Wheels & Weisswürscht: A Very Bavarian Take On The Cars & Coffee Format
Photography by Alex Sobran
The concept of an early morning meet with an informal atmosphere befitting the weekend on which it’s held is nothing new, but we can also say that all cars are just a means of transportation if we’re talking bare fundamentals—some are used for supermarkets and soccer practice, some have 1,000 horsepower and one seat.
I’ve been enjoying the perks of my job in Munich lately, and I was happy to hear that my hosts at BMW Classic had recently begun their own version of the popular Cars & Coffee event format. Held every first and third Saturday of the month, they’ve kept the alliteration in the title while adding a local touch. It’s called Wheels & Weisswürscht, and if you show up with a classic car or bike (from any marque) you’ll get a few sausage links and a hearty pretzel to start your morning of mingling with the cars and their caretakers.
Everything is very orderly as you might expect—attendees arrive without fuss, park in neat rows, many roll up the windows and lock the doors—but it would be wrong to expect a dirge of monochrome Mercs and varying shades of Delphin Grey resprays in keeping with the stereotypes of staid German sensibilities. This is Bavaria after all, the fun-loving southern scoop of the country where someone like me who can only communicate in English is warmly welcomed by friendly people and purple cars (I believe the E31 and E34 pictured above are both factory jobs, the rare individual-order Lila, or Lilac Metallic).
Sure, as you can see there were a few of the more austere automobiles that showed up to the third edition of the show, but while silver sedans and crossovers of the modern variety tend to look like dowdy blobs of rounded-off nothingness, I’ve always appreciated the way a super-clean silver complements the sharper lines of the cars we prefer at Petrolicious.
In terms of the variety, the roundel was the most represented badge last Saturday, but this was no exclusive show. I’ve been to a bunch of Cars & Coffees across America like our local favorite and now-no-more Trancas-hosted event, so it was pretty funny to see a C3 Corvette getting more attention than a bright orange 8er. That would surely not be the case back home. Also amusing was the fact that in a row of cars with their hoods shut, another C3, the red one pictured at the end of this article, was the first and only one in its line to pop its hood to reveal the big ol’ shiny air filter on top of its small-block V8—insert joke about taking the car out of America, but not the… you get it.

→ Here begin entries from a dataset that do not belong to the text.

| Formula | Space group | Case | Method | Remark | Result |
|---|---|---|---|---|---|
| ordered AlSb$_{0.25}$P$_{0.75}$ | No. 215 | phosphorus-on-aluminum antisite, in the growth that favours it most | ML-r2SCAN+rVV10 with HSE06 band edges | further charges may be stable | formation energy with Fermi level in mid gap 2.42 eV |
| BeZn2Si3As6 | C2 | Zn vacancy, in the growth that favours it most | ML-r2SCAN+rVV10 with HSE06 band edges | further charges may be stable | formation energy with Fermi level in mid gap 1.13 eV |
| Ag2CdSiSe2S2 | C2 | Ge on Se's site | an ML model of the study of a defect (r2SCAN, against HSE06's band edges) | further charges may be stable | defect's formation energy in mid-gap, under the growth that favours it 1.98 eV |
| ordered Mg$_{0.5}$Zn$_{0.5}$Te | No. 115 | germanium on the magnesium site, in the growth that favours it most | ML-r2SCAN+rVV10 with HSE06 band edges | further charges may be stable | formation energy with Fermi level in mid gap 1.15 eV |
| Cd2 Cs2 S4 Se1 Th1 | No. 63 | selenium vacancy | an ML model of the study of a defect (r2SCAN, against HSE06's band edges) | further charges may be stable | defect's formation energy in mid-gap, under the growth that favours it 1.02 eV |
| Pd1 S1 | No. 84 | boron in an interstitial position | an ML model of the study of a defect (r2SCAN, against HSE06's band edges) | further charges may be stable | defect's formation energy in mid-gap, under the growth that favours it 0.88 eV |
| Cu1 Hg1 O1 | No. 139 | oxygen self-interstitial, in the growth that favours it most | ML-r2SCAN with HSE06 band edges | further charges may be stable | formation energy with Fermi level in mid gap 1.33 eV |
| In2 Se2 Te1 | No. 109 | selenium vacancy, in the growth that favours it most | ML-r2SCAN+rVV10 with HSE06 band edges | further charges may be stable | formation energy with Fermi level in mid gap 1.36 eV |
| O4 Sn1 Zr1 | No. 65 | magnesium on the tin site | an ML model of the study of a defect (r2SCAN, against HSE06's band edges, with one trapped carrier's self-interaction removed) | further charges may be stable | defect's formation energy in mid-gap, under the growth that favours it 1.65 eV |
| Cu1 Ga1 La2 Se5 | No. 36 | lanthanum-on-gallium antisite, in the growth that favours it most | ML-r2SCAN+rVV10 with HSE06 band edges | further charges may be stable | formation energy with Fermi level in mid gap 1.32 eV |
| Ba2 Ge1 O4 | No. 14 | iron on the germanium site, in the growth that favours it most | ML-r2SCAN with HSE06 band edges | further charges may be stable | formation energy with Fermi level in mid gap -0.18 eV |
| double perovskite Sr$_2$DyNbO$_6$ | - | hydrogen in an interstitial position, in the growth that favours it most | ML-r2SCAN with HSE06 band edges | further charges may be stable | formation energy with Fermi level in mid gap 0.43 eV |
| Lu2 O7 Si2 | No. 12 | phosphorus on the silicon site, in the growth that favours it most | ML-r2SCAN with HSE06 band edges | further charges may be stable | formation energy with Fermi level in mid gap 0.01 eV |
| CaYAgTeSe2 | Cmcm | Mg on Y's site, in the growth that favours it most | ML-r2SCAN+rVV10 with HSE06 band edges | further charges may be stable | formation energy with Fermi level in mid gap 0.37 eV |
| Bi2 Hf1 O6 Sr1 | No. 14 | strontium-on-hafnium antisite, in the growth that favours it most | ML-r2SCAN with HSE06 band edges | further charges may be stable | formation energy with Fermi level in mid gap 0.21 eV |
| P1 Sb1 Si1 Zn1 | No. 9 | silicon-on-zinc antisite, in the growth that favours it most | ML-r2SCAN+rVV10 with HSE06 band edges | further charges may be stable | formation energy with Fermi level in mid gap 1.67 eV |
| Bi1 S6 Sc3 | No. 206 | hafnium on the scandium site | an ML model of the study of a defect (r2SCAN, against HSE06's band edges) | further charges may be stable | defect's formation energy in mid-gap, under the growth that favours it -0.13 eV |
| Ba1 Hf1 N2 | No. 129 | oxygen on the nitrogen site, in the growth that favours it most | ML-r2SCAN with HSE06 band edges | further charges may be stable | formation energy with Fermi level in mid gap -0.69 eV |
| O3 Pb1 Ti1 | No. 87 | bismuth on the lead site, in the growth that favours it most | ML-r2SCAN with HSE06 band edges | further charges may be stable | formation energy with Fermi level in mid gap -0.48 eV |
| Ir1 O9 Ra3 Ti2 | No. 38 | selenium in an interstitial position | an ML model of the study of a defect (r2SCAN, against HSE06's band edges) | further charges may be stable | defect's formation energy in mid-gap, under the growth that favours it 5.15 eV |
| Al1 La1 O6 Sr1 Ti1 | No. 146 | silver in an interstitial position | an ML model of the study of a defect (r2SCAN, against HSE06's band edges) | further charges may be stable | defect's formation energy in mid-gap, under the growth that favours it 6.71 eV |
| C1 Te1 | No. 216 | iridium in an interstitial position | an ML model of the study of a defect (r2SCAN, against HSE06's band edges, with one trapped carrier's self-interaction removed) | further charges may be stable | defect's formation energy in mid-gap, under the growth that favours it 3.54 eV |
| AgCrGeS3 | Cmcm | Zr on S's site, in the growth that favours it most | ML-r2SCAN with HSE06 band edges | further charges may be stable | formation energy with Fermi level in mid gap 4.22 eV |
| F5 Ga1 Ge1 | No. 71 | gallium self-interstitial, in the growth that favours it most | ML-r2SCAN with HSE06 band edges | further charges may be stable | formation energy with Fermi level in mid gap 2.37 eV |
| ordered W$_{0.5}$Mo$_{0.5}$S$_2$ | No. 38 | cobalt on the molybdenum site, in the growth that favours it most | ML-r2SCAN+rVV10 with HSE06 band edges | further charges may be stable | formation energy with Fermi level in mid gap 2.42 eV |
| Cu2MgSiS4 | Pmn21 | interstitial Li | an ML model of the study of a defect (r2SCAN, against HSE06's band edges) | further charges may be stable | defect's formation energy in mid-gap, under the growth that favours it 1.71 eV |
| Ga13As3P2O27 | P21 | interstitial Ga, in the growth that favours it most | ML-r2SCAN with HSE06 band edges | further charges may be stable | formation energy with Fermi level in mid gap 2.66 eV |
| Na2 O2 Pd1 | No. 71 | sodium self-interstitial, in the growth that favours it most | ML-r2SCAN with HSE06 band edges | further charges may be stable | formation energy with Fermi level in mid gap 2.28 eV |
| O4 Ti1 Zn2 | No. 62 | zinc self-interstitial, in the growth that favours it most | ML-r2SCAN with HSE06 band edges | further charges may be stable | formation energy with Fermi level in mid gap 0.20 eV |
| Cs1 Se3 Tb1 Zn1 | No. 63 | zirconium on the terbium site, in the growth that favours it most | ML-r2SCAN+rVV10 with HSE06 band edges | further charges may be stable | formation energy with Fermi level in mid gap 0.02 eV |
| O3 Sn1 Zn1 | No. 148 | hydrogen on the oxygen site, in the growth that favours it most | ML-r2SCAN with HSE06 band edges | further charges may be stable | formation energy with Fermi level in mid gap -0.14 eV |
| B1 Ga24 In7 N32 | No. 215 | phosphorus in an interstitial position, in the growth that favours it most | ML-r2SCAN with HSE06 band edges | further charges may be stable | formation energy with Fermi level in mid gap 4.13 eV |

The venue itself is by no means massive, but there was a steady rotation of cars throughout the morning and well into the afternoon, and pinballing my way around from one end to another often meant seeing a different spread of vehicles than had been there 20 minutes earlier. Just the right amount of shuffling. The continuous refresh of the parking area saw Porsches trading places with Triumphs, Volvos keeping the pavement warm for big Benzes, but the most refreshing aspect of it all was the lack of noise.
The pleasant background chatter of people sharing their builds with each other was always there to remind you that the point of these events is to enjoy cars rather than compete with them, but conspicuously absent was the sound of the look-at-me’s redlines. On exiting the venue, a handful of cars let first gear sit a bit longer before finding second, but I can’t tell you how nice it was to not hear an obnoxiously loud supercar being revved up in the parking lot by its obnoxious owner. Nothing wrong with the cars themselves, but the only people who care to hear them get the event canceled are the ones that don’t really care about cars that much to begin with.
It wasn’t all relegated to the parking pads outside of the Classic compound though, as guests were given a little peek into the vault of BMWs held in the building adjacent to the glass and steel workshop pictured above. Below is just one of my favorites from the collection of cars housed in the space that was once part of the company’s original factory network in operation since the earliest days of the BMW brand. Again, nothing wrong with silver when it’s coating something like a Batmobile.
I mentioned my English-only communication limitations earlier, but as we all know Americans are pretty spoiled in Europe in the sense that nearly everybody seems to speak the language quite well here. Even before I ask the rote “Sprechen Sie Englisch?” there are some snippets of conversation that don’t require much translation in the dialect of sports cars: BBS, turbo, and “zix-zylinder” are easily understood regardless of nationality. And speaking of, this wasn’t just a handful of Munich locals showing up, and one group of about five cars and ten people had made the drive all the way from Italy, complete with a rather official-looking schedule and road book on hand.
I’m not sure how alone or not I am in this, but I love looking at the stickers of regional clubs, and there were plenty to see here.
If you know me even a smidge, my interest in older BMWs is no big secret, so it’s fair and mildly-put to say that I enjoyed attending this event. But under blue skies and between widebody E31s and dozens of headlight wipers, there’s more than just an opportunity here to indulge in an array of Bimmers—for a visitor who happened to be around on the right weekend, it offered a chance to see a different scene, and to rediscover the universal attraction inherent in sharing our interests with others. It’s never just about the cars.